Improving the "Get Haskell Experience"

Mark Lentczner mark.lentczner at gmail.com
Sun Jul 19 12:46:57 BST 2015


 I'm glad to read the variety of response, and want to summarize and
respond to the most common points:

*stack is too new *& *having two package managers will confuse*
— It is indeed new, though it has arrived very well formed, and has gained
a lot of users in short order.  There are two reasons why I think we should
be including it (or rather, including the version a few months down the
road when we do the next major HP):

1) It's approach to package db organization is very good,
2) I would be better for all that stack were part of the suite of tools,
rather than an alternative suite.

Too be clear: I don't anticipate stack replacing cabal - different tasks
will need one or the other. But I would like to see them unified in package
db management.

*nix-like package management*
—  I'll be honest: I don't think nix-style package management is all that
useful. Enabling the package machinery to be able to support all those
different package builds is fine. But it seems the devil is in the user
experience of the tools that manage it. Until we see what use cases those
tools support, I really have no way to evaluate what extending package dbs
this way will add.

*possible change to cabal sandbox handling of the global db*
— Of course this will improve more complex builds for people who download
the HP - but does so by reducing the HP install to a minimal install. This
is fine, but I think what we proposed goes further.

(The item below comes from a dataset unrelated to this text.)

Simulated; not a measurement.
{"formula": "YHf3Ir2", "space_group": "Pmc2_1", "property": "electric field gradients and quadrupole couplings", "method": {"name": "r²SCAN", "program": "our DFT code", "known_error": "In our tests on 74 crystals, 83 quadrupole couplings of various elements lay typically 10% from the measured ones, and within 25% four times in five, though small ones can be far off."}, "notes": ["The gradients are for atoms at rest. Vzz is the tensor's principal value of largest size. A coupling is the size of eQVzz/h, for the isotope's tabulated quadrupole moment Q (Stone, IAEA, INDC(NDS)-0833, 2021). A site's number counts its element's sites in the structure's order. The gradients are calculated with harder PAW data than usual, which can change the gradients at elements other than Ir by about a tenth.", "Spin–orbit coupling is left out, which can move the gradients at and beside Hf and Ir. In our tests it moved some heavy elements' by next to nothing, and Bi's in Bi₂Se₃ by over half."], "caution": "Some of these results are doubtful; see the notes after them.", "values": {"sites": {"Y": {"Vzz_1e21_V_per_m2": 0.72, "asymmetry": 0.32}, "Hf1": {"Vzz_1e21_V_per_m2": 11.4, "asymmetry": 0.05, "isotope": "177Hf", "quadrupole_coupling_size_MHz": 926, "highest_NQR_line_MHz": 198}, "Hf2": {"Vzz_1e21_V_per_m2": 9.47, "asymmetry": 0.91, "isotope": "177Hf", "quadrupole_coupling_size_MHz": 772, "highest_NQR_line_MHz": 151}, "Hf3": {"Vzz_1e21_V_per_m2": -10.3, "asymmetry": 0.01, "isotope": "177Hf", "quadrupole_coupling_size_MHz": 839, "highest_NQR_line_MHz": 180}}}, "structure": {"cell": {"a": 4.527, "b": 8.2, "c": 6.753}, "sites": [["Y", "2a", 0, 0.0719, 0], ["Hf", "2a", 0, 0.3343, 0.3645], ["Hf", "2b", 0.5, 0.1796, 0.6558], ["Hf", "2b", 0.5, 0.4253, 0.0203], ["Ir", "2a", 0, 0.3469, 0.7562], ["Ir", "2b", 0.5, 0.17, 0.2661]], "relaxed_in": "r²SCAN", "starting_structure": "a calculated one from the Alexandria database"}, "ground_state": {"method": "r²SCAN", "program": "our DFT code", "energy_above_hull_meV_per_atom": 22, "magnetic_order": "none"}, "notes_on_the_results": {"notes": ["By Löwdin's projections, Ir1's d orbitals hold 7.95 electrons, and dxy + dx²−y² − (dxz + dyz)/2 − dz² is −0.05, with z along the axis of Vzz; Ir2's d orbitals hold 7.97 electrons, and dxy + dx²−y² − (dxz + dyz)/2 − dz² is 0.00, with z along the axis of Vzz. These counts move charge from anions to cations, so they compare only between sites with like neighbours, and to about 0.03 electron. A positive imbalance makes Vzz more positive, but uneven p orbitals, which aren't counted, often outweigh it.", "The gradient at Ir1 and Ir2 is less sure than the known error says. In our repeats of gradients over 0.3 × 10²¹ V/m² that passed our other checks, our DFT code's and VASP's sizes differed by over a quarter at 17 of 48 sites of Ni and 12 of 44 of Ir, against 4% of all others.", "At Y, Hf1, Hf2 and Hf3, a coarser mesh of k-points may change the gradient by up to a quarter, or by 0.04 × 10²¹ V/m² where it is small.", "Where the asymmetry is near 1, Vzz's sign and axis say little."]}, "run_times": {"this_property": ["Our DFT code, r²SCAN single point with electric field gradients, 2 runs (12 atoms, 800 eV cutoff): 94 s (360 k-points) and 2.9 min (756 k-points) on 16 vCPUs (AMD EPYC).", "Our DFT code, r²SCAN single point (12 atoms, 360 k-points): 29 s on 16 vCPUs (AMD EPYC).", "Together these used 79 vCPU-minutes."]}}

*pre-built package binaries are good*
— Yes, especially on Windows, but I'd like to see a way that users can get
those binaries, easily, and securely, without bloating the HP download. At
present, users have to download 150MB ~ 230MB of installer - it is heavy!
If we can make it so that users only have to compile a package the first
time they use it in any project, for many this is ideal: you start minimal,
incur cost is only once on first use, and build exactly in your system
environment. If we augment this with a "binary repository" then we can let
users decide to trade the compile cost for the download cost.

- Mark

Sorry for slow, group response, I'm still on vacation!